Node* GraphKit::just_allocated_object(Node* current_control) {
- if (C->recent_alloc_ctl() == current_control)
- return C->recent_alloc_obj();
+ Node* ctrl = current_control;
+ // Object::<init> is invoked after allocation, most of invoke nodes
+ // will be reduced, but a region node is kept in parse time, we check
+ // the pattern and skip the region node if it degraded to a copy.
+ if (UseNewCode && ctrl != NULL && ctrl->is_Region() && ctrl->req() == 2 &&
+ ctrl->as_Region()->is_copy()) {
+ ctrl = ctrl->as_Region()->is_copy();
+ }
+ if (C->recent_alloc_ctl() == ctrl) {
+ return C->recent_alloc_obj();
+ }
return NULL;
}
On 10/24/18 8:59 AM, Vladimir Kozlov wrote:
> I ran jvm2008, jbb2005, jbb2015 (which is still running) and javac tool performance tests.
> I don't see any effects in jvm2008 and jbb2005. I see slight improvement in javac performance.
> Lets wait when jbb2015 finish it runs.
> We also have very unstable jbb2015 results and use mean value from several runs.
>
> Vladimir
>
> On 10/23/18 7:14 PM, Kuai Wei wrote:
>>
>> I tested several times and the result is similar. I can get overall performance improvement and some test suite
>> degradation.
>> It looks the small jOPS test will cause more unstable score. Can you share some experience to to run spec with stable
>> result?
>>
>> Thanks,
>> Kevin
>>
>> ------------------------------------------------------------------
>> From:Vladimir Kozlov <vladimir.kozlov at oracle.com>
>> Send Time:2018年10月24日(星期三) 06:57
>> To:蒯微(麦庶) <kuaiwei.kw at alibaba-inc.com>; Tobias Hartmann <tobias.hartmann at oracle.com>; hotspot compiler
>> <hotspot-compiler-dev at openjdk.java.net>
>> Cc:李三红(三红) <sanhong.lsh at alibaba-inc.com>
>> Subject:Re: 回复:[Patch] 8210853: C2 doesn't skip post barrier for new allocated objects
>>
>> Did you run it only one? It is known that jbb2015 produce unstable results. I would suggest to rerun test with
>> regression several times.
>>
>> My regression testing finished clean. I will submit performance testing too.
>>
>> Regards,
>> Vladimir
>>
>> On 10/19/18 12:56 AM, Kuai Wei wrote:
>> > Hi Vladimir,
>> >
>> > Thanks for testing the change.
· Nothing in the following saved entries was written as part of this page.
Relaxed structures: Sr5Al5Sn

In Sr5Al5Sn, one Al atom in 20 (3-fold site) was replaced by Hg or Pb. All runs used one cell of 44 atoms, in which the atoms and the lattice relaxed.

Sr5Al5Sn (P-6m2), relaxed in r2SCAN:
{"group": "P-6m2", "cell": {"a": 5.831, "c": 10.797}, "sites": [["Al", "2g", 0, 0, 0.3096], ["Al", "3k", 0.3463, 0.1732, 0.5], ["Sn", "1c", "1/3", "2/3", 0], ["Sr", "1a", 0, 0, 0], ["Sr", "2h", "1/3", "2/3", 0.327], ["Sr", "2i", "2/3", "1/3", 0.195]]}

Sr5Al5Sn (P-6m2), relaxed in PBEsol:
{"group": "P-6m2", "cell": {"a": 5.775, "c": 10.651}, "sites": [["Al", "2g", 0, 0, 0.3063], ["Al", "3k", 0.3467, 0.1733, 0.5], ["Sn", "1c", "1/3", "2/3", 0], ["Sr", "1a", 0, 0, 0], ["Sr", "2h", "1/3", "2/3", 0.327], ["Sr", "2i", "2/3", "1/3", 0.195]]}

Sr5Al5Sn (P-6m2), relaxed in r2SCAN+SOC:
{"group": "P-6m2", "cell": {"a": 5.829, "c": 10.797}, "sites": [["Al", "2i", "2/3", "1/3", 0.3096], ["Al", "3k", 0.3204, 0.1602, 0.5], ["Sn", "1c", "1/3", "2/3", 0], ["Sr", "1e", "2/3", "1/3", 0], ["Sr", "2g", 0, 0, 0.1951], ["Sr", "2h", "1/3", "2/3", 0.327]]}

Sr5Al5Sn (P-6m2), relaxed in HSE06:
{"group": "P-6m2", "cell": {"a": 5.839, "c": 10.799}, "sites": [["Al", "2i", "2/3", "1/3", 0.3096], ["Al", "3k", 0.32, 0.16, 0.5], ["Sn", "1c", "1/3", "2/3", 0], ["Sr", "1e", "2/3", "1/3", 0], ["Sr", "2g", 0, 0, 0.1945], ["Sr", "2h", "1/3", "2/3", 0.3274]]}

Sr5Al5Sn (P-6m2), relaxed in HSEsol:
{"group": "P-6m2", "cell": {"a": 5.782, "c": 10.701}, "sites": [["Al", "2h", "1/3", "2/3", 0.3082], ["Al", "3k", 0.1603, 0.3205, 0.5], ["Sn", "1e", "2/3", "1/3", 0], ["Sr", "1c", "1/3", "2/3", 0], ["Sr", "2g", 0, 0, 0.1942], ["Sr", "2i", "2/3", "1/3", 0.3268]]}

Hg substituting for Al (3-fold site) in Sr5Al5Sn (P-6m2), 1 in 20, relaxed in r2SCAN:
{"group": "P3m1", "cell": {"a": 11.679, "c": 10.784}, "sites": [["Al", "1a", 0, 0, 0.6883], ["Al", "3d", 0.0885, 0.1769, 0.5026], ["Al", "3d", 0.5, 0, 0.3099], ["Al", "3d", 0.5001, 0.0002, 0.6902], ["Al", "3d", 0.5868, 0.1736, 0.4998], ["Al", "6e", 0.0871, 0.414, 0.5003], ["Hg", "1a", 0, 0, 0.3043], ["Sn", "1b", "1/3", "2/3", 0.0005], ["Sn", "3d", 0.333, 0.1665, 0.9983], ["Sr", "1a", 0, 0, 0.0019], ["Sr", "1b", "1/3", "2/3", 0.3269], ["Sr", "1b", "1/3", "2/3", 0.6731], ["Sr", "1c", "2/3", "1/3", 0.1961], ["Sr", "1c", "2/3", "1/3", 0.8045], ["Sr", "3d", 0.1663, 0.3326, 0.1958], ["Sr", "3d", 0.1671, 0.3342, 0.8053], ["Sr", "3d", 0.333, 0.1665, 0.6719], ["Sr", "3d", 0.3335, 0.1667, 0.3268], ["Sr", "3d", 0.5002, 0.0004, 0.0001]]}

Hg substituting for Al (3-fold site) in Sr5Al5Sn (P-6m2), 1 in 20, relaxed in PBEsol:
{"group": "P3m1", "cell": {"a": 11.57, "c": 10.637}, "sites": [["Al", "1a", 0, 0, 0.6918], ["Al", "3d", 0.0885, 0.177, 0.5027], ["Al", "3d", 0.5, 0, 0.3063], ["Al", "3d", 0.5001, 0.0001, 0.6937], ["Al", "3d", 0.5869, 0.1738, 0.4998], ["Al", "6e", 0.0872, 0.4141, 0.5002], ["Hg", "1a", 0, 0, 0.3027], ["Sn", "1b", "1/3", "2/3", 0.0006], ["Sn", "3d", 0.3332, 0.1666, 0.9981], ["Sr", "1a", 0, 0, 0.0018], ["Sr", "1b", "1/3", "2/3", 0.327], ["Sr", "1b", "1/3", "2/3", 0.673], ["Sr", "1c", "2/3", "1/3", 0.1958], ["Sr", "1c", "2/3", "1/3", 0.8047], ["Sr", "3d", 0.1665, 0.3331, 0.1957], ["Sr", "3d", 0.1673, 0.3346, 0.8056], ["Sr", "3d", 0.3331, 0.1666, 0.6718], ["Sr", "3d", 0.3341, 0.167, 0.3266], ["Sr", "3d", 0.5003, 0.0006, 0.0001]]}

Hg substituting for Al (3-fold site) in Sr5Al5Sn (P-6m2), 1 in 20, relaxed in HSE06:
{"group": "P3m1", "cell": {"a": 11.706, "c": 10.781}, "sites": [["Al", "1a", 0, 0, 0.3134], ["Al", "3d", 0.0894, 0.1787, 0.4972], ["Al", "3d", 0.5001, 0.0002, 0.6904], ["Al", "3d", 0.5002, 0.0004, 0.3095], ["Al", "3d", 0.5869, 0.1739, 0.5001], ["Al", "6e", 0.0874, 0.4146, 0.4997], ["Hg", "1a", 0, 0, 0.6942], ["Sn", "1b", "1/3", "2/3", 0.9994], ["Sn", "3d", 0.3322, 0.1661, 0.0017], ["Sr", "1a", 0, 0, 0.9992], ["Sr", "1b", "1/3", "2/3", 0.3271], ["Sr", "1b", "1/3", "2/3", 0.6728], ["Sr", "1c", "2/3", "1/3", 0.1956], ["Sr", "1c", "2/3", "1/3", 0.8043], ["Sr", "3d", 0.1668, 0.3337, 0.8048], ["Sr", "3d", 0.1674, 0.3348, 0.1938], ["Sr", "3d", 0.3328, 0.1664, 0.3285], ["Sr", "3d", 0.3341, 0.1671, 0.6728], ["Sr", "3d", 0.5004, 0.0008, 0.9999]]}

Hg substituting for Al (3-fold site) in Sr5Al5Sn (P-6m2), 1 in 20, relaxed in HSEsol:
{"group": "P3m1", "cell": {"a": 11.587, "c": 10.683}, "sites": [["Al", "1a", 0, 0, 0.3105], ["Al", "3d", 0.0886, 0.1772, 0.4973], ["Al", "3d", 0.5001, 0.0001, 0.6918], ["Al", "3d", 0.5001, 0.0003, 0.3082], ["Al", "3d", 0.5868, 0.1735, 0.5002], ["Al", "6e", 0.0871, 0.4144, 0.4998], ["Hg", "1a", 0, 0, 0.6951], ["Sn", "1b", "1/3", "2/3", 0.9996], ["Sn", "3d", 0.3327, 0.1663, 0.0019], ["Sr", "1a", 0, 0, 0.9981], ["Sr", "1b", "1/3", "2/3", 0.3268], ["Sr", "1b", "1/3", "2/3", 0.6736], ["Sr", "1c", "2/3", "1/3", 0.1949], ["Sr", "1c", "2/3", "1/3", 0.8048], ["Sr", "3d", 0.1663, 0.3327, 0.8051], ["Sr", "3d", 0.1672, 0.3345, 0.1935], ["Sr", "3d", 0.333, 0.1665, 0.3281], ["Sr", "3d", 0.334, 0.167, 0.6734], ["Sr", "3d", 0.5003, 0.0006, 0.9999]]}

Pb substituting for Al (3-fold site) in Sr5Al5Sn (P-6m2), 1 in 20, relaxed in r2SCAN:
{"group": "P3m1", "cell": {"a": 11.667, "c": 10.85}, "sites": [["Al", "1a", 0, 0, 0.3076], ["Al", "3d", 0.0004, 0.5002, 0.6903], ["Al", "3d", 0.0007, 0.5003, 0.3103], ["Al", "3d", 0.088, 0.176, 0.4929], ["Al", "3d", 0.5865, 0.1729, 0.4997], ["Al", "6e", 0.0856, 0.4122, 0.5006], ["Pb", "1a", 0, 0, 0.7047], ["Sn", "1b", "1/3", "2/3", 0.9988], ["Sn", "3d", 0.3351, 0.1675, 0], ["Sr", "1a", 0, 0, 0.006], ["Sr", "1b", "1/3", "2/3", 0.3285], ["Sr", "1b", "1/3", "2/3", 0.6701], ["Sr", "1c", "2/3", "1/3", 0.1953], ["Sr", "1c", "2/3", "1/3", 0.8073], ["Sr", "3d", 0.1679, 0.3359, 0.1939], ["Sr", "3d", 0.1695, 0.339, 0.8063], ["Sr", "3d", 0.3331, 0.1666, 0.3261], ["Sr", "3d", 0.3353, 0.1676, 0.6727], ["Sr", "3d", 0.5003, 0.0006, 0.0004]]}

Pb substituting for Al (3-fold site) in Sr5Al5Sn (P-6m2), 1 in 20, relaxed in PBEsol:
{"group": "P3m1", "cell": {"a": 11.555, "c": 10.711}, "sites": [["Al", "1a", 0, 0, 0.3048], ["Al", "3d", 0, 0.5, 0.694], ["Al", "3d", 0.0003, 0.5002, 0.3067], ["Al", "3d", 0.088, 0.1761, 0.493], ["Al", "3d", 0.5865, 0.173, 0.4997], ["Al", "6e", 0.086, 0.413, 0.5006], ["Pb", "1a", 0, 0, 0.7069], ["Sn", "1b", "1/3", "2/3", 0.9987], ["Sn", "3d", 0.3347, 0.1674, 0.9999], ["Sr", "1a", 0, 0, 0.0063], ["Sr", "1b", "1/3", "2/3", 0.328], ["Sr", "1b", "1/3", "2/3", 0.6704], ["Sr", "1c", "2/3", "1/3", 0.1953], ["Sr", "1c", "2/3", "1/3", 0.8075], ["Sr", "3d", 0.1678, 0.3356, 0.1943], ["Sr", "3d", 0.1695, 0.339, 0.806], ["Sr", "3d", 0.3335, 0.1668, 0.3262], ["Sr", "3d", 0.3358, 0.1679, 0.6726], ["Sr", "3d", 0.5002, 0.0004, 0.0005]]}

Pb substituting for Al (3-fold site) in Sr5Al5Sn (P-6m2), 1 in 20, relaxed in r2SCAN+SOC:
{"group": "P3m1", "cell": {"a": 11.663, "c": 10.849}, "sites": [["Al", "1a", 0, 0, 0.3076], ["Al", "3d", 0.0004, 0.5002, 0.6904], ["Al", "3d", 0.0006, 0.5003, 0.3103], ["Al", "3d", 0.088, 0.176, 0.4928], ["Al", "3d", 0.5865, 0.1729, 0.4998], ["Al", "6e", 0.0856, 0.4122, 0.5006], ["Pb", "1a", 0, 0, 0.7048], ["Sn", "1b", "1/3", "2/3", 0.9989], ["Sn", "3d", 0.335, 0.1675, 0], ["Sr", "1a", 0, 0, 0.0057], ["Sr", "1b", "1/3", "2/3", 0.3287], ["Sr", "1b", "1/3", "2/3", 0.6704], ["Sr", "1c", "2/3", "1/3", 0.1954], ["Sr", "1c", "2/3", "1/3", 0.807], ["Sr", "3d", 0.168, 0.336, 0.1938], ["Sr", "3d", 0.1693, 0.3386, 0.806], ["Sr", "3d", 0.3331, 0.1665, 0.3262], ["Sr", "3d", 0.335, 0.1675, 0.6728], ["Sr", "3d", 0.5003, 0.0006, 0.0004]]}

Pb substituting for Al (3-fold site) in Sr5Al5Sn (P-6m2), 1 in 20, relaxed in HSE06:
{"group": "P3m1", "cell": {"a": 11.686, "c": 10.853}, "sites": [["Al", "1a", 0, 0, 0.3077], ["Al", "3d", 0.0006, 0.5003, 0.6904], ["Al", "3d", 0.001, 0.5005, 0.3104], ["Al", "3d", 0.0883, 0.1765, 0.4928], ["Al", "3d", 0.5865, 0.173, 0.4997], ["Al", "6e", 0.0853, 0.4117, 0.5007], ["Pb", "1a", 0, 0, 0.7037], ["Sn", "1b", "1/3", "2/3", 0.999], ["Sn", "3d", 0.3351, 0.1676, 0.9999], ["Sr", "1a", 0, 0, 0.006], ["Sr", "1b", "1/3", "2/3", 0.3292], ["Sr", "1b", "1/3", "2/3", 0.6699], ["Sr", "1c", "2/3", "1/3", 0.1949], ["Sr", "1c", "2/3", "1/3", 0.808], ["Sr", "3d", 0.168, 0.336, 0.1933], ["Sr", "3d", 0.1693, 0.3386, 0.8067], ["Sr", "3d", 0.3329, 0.1664, 0.3263], ["Sr", "3d", 0.3355, 0.1677, 0.6724], ["Sr", "3d", 0.5003, 0.0005, 0.0005]]}

Pb substituting for Al (3-fold site) in Sr5Al5Sn (P-6m2), 1 in 20, relaxed in HSEsol:
{"group": "P3m1", "cell": {"a": 11.569, "c": 10.752}, "sites": [["Al", "1a", 0, 0, 0.3061], ["Al", "3d", 0.0005, 0.5003, 0.6919], ["Al", "3d", 0.0009, 0.5004, 0.3089], ["Al", "3d", 0.0879, 0.1758, 0.4929], ["Al", "3d", 0.5863, 0.1727, 0.4998], ["Al", "6e", 0.0852, 0.412, 0.5007], ["Pb", "1a", 0, 0, 0.7046], ["Sn", "1b", "1/3", "2/3", 0.999], ["Sn", "3d", 0.335, 0.1675, 0], ["Sr", "1a", 0, 0, 0.0054], ["Sr", "1b", "1/3", "2/3", 0.3287], ["Sr", "1b", "1/3", "2/3", 0.6706], ["Sr", "1c", "2/3", "1/3", 0.1946], ["Sr", "1c", "2/3", "1/3", 0.8081], ["Sr", "3d", 0.1679, 0.3359, 0.1932], ["Sr", "3d", 0.1692, 0.3383, 0.8066], ["Sr", "3d", 0.333, 0.1665, 0.3259], ["Sr", "3d", 0.3353, 0.1676, 0.6731], ["Sr", "3d", 0.5002, 0.0004, 0.0004]]}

It's good to me to move input check from assert to condition.
>> > I also tested with specjbb2015. The result is
>> > enable disable
>> > jbb2015.result.metric.max-jOPS 73234 71531 2.38%
>> > jbb2015.result.metric.critical-jOPS 31256 30293 3.18%
>> > jbb2015.result.SLA-10000-jOPS 16605 14902 11.43%
>> > jbb2015.result.SLA-25000-jOPS 21715 23503 -7.61%
>> > jbb2015.result.SLA-50000-jOPS 38076 34630 9.95%
>> > jbb2015.result.SLA-75000-jOPS 43004 43145 -0.33%
>> > jbb2015.result.SLA-100000-jOPS 50525 48751 3.64%
>> >
>> > The jvm option I used is "-XX:+UseG1GC
>>
>> > -XX:+UnlockExperimentalVMOptions -Xmx100g -Xms100g -XX:MaxGCPauseMillis=300 -XX:G1NewSizePercent=8 -XX:G1MaxNewSizePercent=50"
>>
>>
>> > It can improve overall performance. And there's one test suite with performance degradation. I'm not sure why it happen.
>>
>> >
>> > Thanks,
>> > Kevin
>> >
>> > ------------------------------------------------------------------
>> > From:Vladimir Kozlov <vladimir.kozlov at oracle.com>
>> > Send Time:2018年10月17日(星期三) 05:16
>> > To:蒯微(麦庶) <kuaiwei.kw at alibaba-inc.com>; Tobias Hartmann <tobias.hartmann at oracle.com>; hotspot compiler
>> > <hotspot-compiler-dev at openjdk.java.net>
>> > Cc:李三红(三红) <sanhong.lsh at alibaba-inc.com>
>> > Subject:Re: 回复:[Patch] 8210853: C2 doesn't skip post barrier for new allocated objects
>> >
>> > On 10/16/18 4:56 AM, Kuai Wei wrote:
>> > > Hi Vladimir,
>> > >
>> > > About the copy region, I made this fix to check if region node is copy. In my test case, the
>> > > region is degraded to copy and
>> > > post write barrier is removed. I haven't checked the detail of the transform. I think there's an
>> > > ideal phase between inlining and
>> > > parsing store oop. So the phi node is removed and region node is degraded to copy.
>> > >
>> > > We tested the fix in several online trade systems. We can check cpu usage difference between
>> > > machines with same load. I will
>> > > test with some benchmark tests and give the score.
>> >
>> > Sounds good. Lets see if it helps in your production system.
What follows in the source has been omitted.